At the Historical Musuem in Dnipropretrovsk an unassuming note dated November 27th 1919 bears the signature of Bat’ko Makhno. The note, promising security and financial assistance to the museum, was issued to the famous historian of the Zaporozhian Cossacks and then museum director Dmytro Yavornytsky. Beyond these details contained in the note the meeting of Yavornytsky and Makhno has receded into the realm of popular lore. According to legend, the Makhnovist counterintelligence came to the Yavornytsky’s home demanding he open the museum to fulfill necessary ‘contributions’. Understanding the seriousness of the situation Yavornytsky demanded an audience with Makhno who in turn requested a tour of the museum. During the tour, Makhno, quite fascinated by the exhibitions, requested an ancient Cossack drinking bottle as a present. In later renditions this bottle is described as an ‘elixir of life’ capable of giving immortality to its drinker. [12, p. 114]

Yavornytsky protested arguing the museum owned only two such artifacts. Makhno apparently responded by saying “For history one bottle of vodka is enough,” and took the bottle for himself. Makhno then asked to see the sword of a famous Hetman. Not to be fooled twice, Yavornytsky directed the Bat’ko’s attention towards a rusty artifact. In all, the visit was kindly and Makhno even refers to the director as “friend” in his security note. The following day fourteen cartloads of coal were delivered to the museum to help Yavornytsky through the winter months. As a final request Yavornytsky was asked to lecture on the Zaporozhian Cossacks to the Makhnovist army staff. Unfortunately the lecture was never held as Makhno was soon forced to evacuate the city. [5]
 
The Yavornytsky-Makhno meeting is a fascinating blend of history and folk memory illustrative of how the Zaporozhian heritage contributed to the Makhnovist identity. Arthur E. Adams writes: “Any effort to identify the motives of the peasant rebellions of 1918-1920 must begin with a consideration of the most powerful and glorious of all Ukrainian traditions—that of the Zaporozhian Cossacks.” [1, p. 249] Particularly for the peasant rank and file, their movement was intimately linked to the unique historical traditions of the Zaporozhian Host. The Zaporozhian tradition is a critical recurring theme in the Makhnovist narrative. It served as a wellspring of collective cultural memory and encouraged the social cohesion of the movement via references to a shared history, culture, and characteristic libertarian impulse.
 
Eighteenth century southern Ukraine was largely an unconquered territory. Ostensibly claimed by the Ottoman and Russian Empires, southern Ukraine in reality functioned as a grand refuge for peasants and outcasts seeking to escape the reach of lord and state.

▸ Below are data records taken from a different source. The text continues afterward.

First-principles data

At the r²SCAN+rVV10 level, Na6SbP in P-6m2 shows an average volume per atom of 25.9 Å³ per atom. At the DFT-r2SCAN level, Al1 Ge4 Ni3 Y2 in P-4m2, tetragonal shows an average volume per atom of 16.3 Å³ per atom. At the r²SCAN+rVV10 level, As1 Ba1 Pd1 in P6_3/mmc, hexagonal shows an average volume per atom of 25.8 Å³ per atom. At the DFT-r2SCAN level, Cs1 F6 Ga1 Sr1 in P312, trigonal shows an average volume per atom of 20.8 Å³ per atom. According to DFT-r2SCAN, Ca1 Mg1 Pd6 in P4/mmm, tetragonal has an average volume per atom of 16.1 Å³ per atom. According to DFT-r2SCAN, Y2Mn3Al in R-3m has an average volume per atom of 20.3 Å³ per atom. At the r²SCAN+rVV10 level, Br6 Li1 Pd1 in C2/m, monoclinic shows an average volume per atom of 32.8 Å³ per atom. According to DFT-r2SCAN, Ni6AlSi in P4/mmm has an average volume per atom of 10.7 Å³ per atom. According to r²SCAN+rVV10, Cr1 Mn1 Rb1 Se3 in P2_1/m, monoclinic has an average volume per atom of 25.1 Å³ per atom. At the DFT-r2SCAN level, Au1 La3 Ni1 in C2/m, monoclinic shows an average volume per atom of 28.2 Å³ per atom. According to DFT-r2SCAN, LaMgCu2 in Pmmn has an average volume per atom of 20.8 Å³ per atom. According to DFT-r2SCAN, Ir5 Ru4 in I4/mmm, tetragonal has an average volume per atom of 13.9 Å³ per atom. At the r²SCAN+U level, Cr1 K1 O8 W2 in P-3m1, trigonal shows an average volume per atom of 16.3 Å³ per atom. At the DFT-r2SCAN level, F7 Lu1 Rh1 in P2_1, monoclinic shows an average volume per atom of 13.6 Å³ per atom. At the r²SCAN+rVV10 level, C12H8Br2N2O2 in P2_1/c, monoclinic shows an average volume per atom of 11.3 Å³ per atom. Experimentally, C12H8Br2N2O2 (P21/c) has a volume of 12.52 Å³/atom (290 K, diffraction). At the r²SCAN+U level, F8 Rb3 U1 in I4/mmm, tetragonal shows an average volume per atom of 19.2 Å³ per atom.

DFT results

r2SCAN+rVV10 run on Sr₂Pt₄InBi₃ intermetallic (P4̄m2) finished: average volume per atom = 24.6 Å³/atom
r2SCAN run on Dy(HCO₂)₃ (R3m) finished: average volume per atom = 9.4 Å³/atom
r2SCAN run on ZrZnInAl intermetallic (Pmmm) finished: average volume per atom = 18.3 Å³/atom
r2SCAN run on SrTh(BO₃)₂ (R3̄) finished: average volume per atom = 13.8 Å³/atom
r2SCAN run on LiIO3 (P42/n) finished: average volume per atom = 14.6 Å³/atom [expt.: volume 14.58 Å³/atom (diffraction)]
r2SCAN+rVV10 run on Na₃Ag₂Cl₆ (sodium silver chloride) (R3̄m) finished: average volume per atom = 21.9 Å³/atom
r2SCAN run on ScZr₃Sn₂C₂ (scandium zirconium tin carbide) (P3m1) finished: average volume per atom = 18.1 Å³/atom
r2SCAN run on YPd₂As₂ (yttrium palladium arsenide) (P4/nmm) finished: average volume per atom = 18.7 Å³/atom
r2SCAN run on RuZnSn4 (I4/mcm) finished: average volume per atom = 20.9 Å³/atom
r2SCAN+rVV10 run on Tl₂EuP₂S₇ (P1̄) finished: average volume per atom = 24.8 Å³/atom
r2SCAN run on Cs₃AlTi₂O₇ (cesium aluminum titanium oxide) (C2/c) finished: average volume per atom = 20.6 Å³/atom
r2SCAN run on Hf₄C₂SbS (P6̄m2) finished: average volume per atom = 16.1 Å³/atom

Calculated properties

## InP0.6875Sb0.3125/In0.6875Ga0.3125As on InAs(001)
HSE06 + SOC results
VBO (InP0.6875Sb0.3125 relative to In0.6875Ga0.3125As): 0.027 eV
calculated band gap E_g of In0.6875Ga0.3125As: 0.205 eV

## ZnO/MgxZn1−xO (x = 0.375) interface, (0001) orientation, at the in-plane lattice constant of Al0.25Ga0.75N
HSE06 + SOC results
remark: this method failed a lab check: barrier for holes
VBO (ZnO relative to Mg0.375Zn0.625O): 0.360 eV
DFT results

At the TPSSh level, Ga2O3 (Pnma, No. 62) (+2.25% uniaxial strain along [100]) shows a calculated electronic band gap of 2.57 eV. In experiments on unstrained Ga2O3 (C2/m), the band gap is 4.87 eV (single crystal).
DFT results

[rVV10] C20H8S2 [P21/c] (remark: doubtful): CBM effective mass = 9.18 m0
[r²SCAN] Ti2SnSrO6 [R3]: ΔE_f = -2.95 eV per atom
[r²SCAN] In2AgCu2Pd3 [R3m]: electronic density of states near the Fermi level (within about 0.2 eV) = 0.344 states/eV per atom
[RPA@PBEsol] MnFe [Pm-3m] (remark: doubtful: it includes the strain energy of another functional's geometry): ΔE_f = 0.10 eV per atom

[DFT-HSE06] KCaScF6 (P-6): elastic Debye temperature = 463.3 K
[GFN1-xTB (tight binding)] 3R-niobium(IV) selenide, uniaxial strain ε = -0.5% along [11-20] (remark: doubtful: it relaxed to a cell whose proportions differ from the given one's by over 8%): lowest optical phonon at the zone centre (negative if imaginary) = 94.70 cm⁻¹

Voline writes that “thus for centuries, the Ukraine was the promised land of fugitives of every kind.” [16, p. 545] Beginning in the 15th century peasants that fled to the borderlands [ukraina] in search of ‘the free life’ [vol’nitsa] came to be called Cossacks. Derived from the south Turkic word qazak, or adventurer, in the Ukrainian context it came to refer to “the free, masterless man who lacked a well-defined place in society and who lived on its unsettled periphery.” [15, p. 108]. The Cossacks formed confraternities, or hosts, based around the Don and Dnieper rivers. These exclusively male encampments were open to all Christians irrespective of social background and members were free to leave at their own behest
The most fiercely independent of the Cossacks was the Zaporozhian Host. This group established their capital, or Sich, “beyond the rapids” [za porogy] in the islands of the lower Dnieper, near what would become the city of Alexandrovsk (modern day Zaporozhye). Voline describes the Zaporozhians as “men in love with liberty” who had “struggled for centuries against the attempts at enslavement by various neighbours.” [16, p. 544] The physical location of the host was integral to their free way of life providing a natural defence against Russians and Poles to the north and Turkic Tatars to the south. By the mid-17th century the Zaporozhians occupied an independent buffer zone in what would later become the provinces of Ekaterinoslav and Kherson. [8, p. 15] It is telling that the Zaporozhian and Makhnovist regions of influence correspond to a great extent. While the Zaporozhians were great allies in war, they were considered a disruptive presence during peacetime by the imperial powers. Frequently the Cossacks rose in rebellion, with the surrounding peasantry following suit “as if to an arranged signal.” [9, p. 181] The last centuries of Zaporozhian independence witnessed the famous Cossack rebellions of Stenka Razin, Bohdan Khmelnytsky and Emelian Pugachev. The Zaporozhian Sich also served as a supply and recruitment base for the right-bank haidamaky movement in their struggle against the Polish nobility. (15, 192) Despite their resistance to all outsiders, an encroaching Russian Empire gradually eroded Cossack independence through the cooption of the leadership and the recognition of special rights in return for military service. Those who refused these terms were violently repressed. Using Pugachev’s rebellion as a pretext, Catherine the Great ordered the Zaporozhian Sich destroyed in 1775. In the process, the Zaporozhian leadership was exiled. Some relocated to the Kuban region while the remaining population was gradually enserfed.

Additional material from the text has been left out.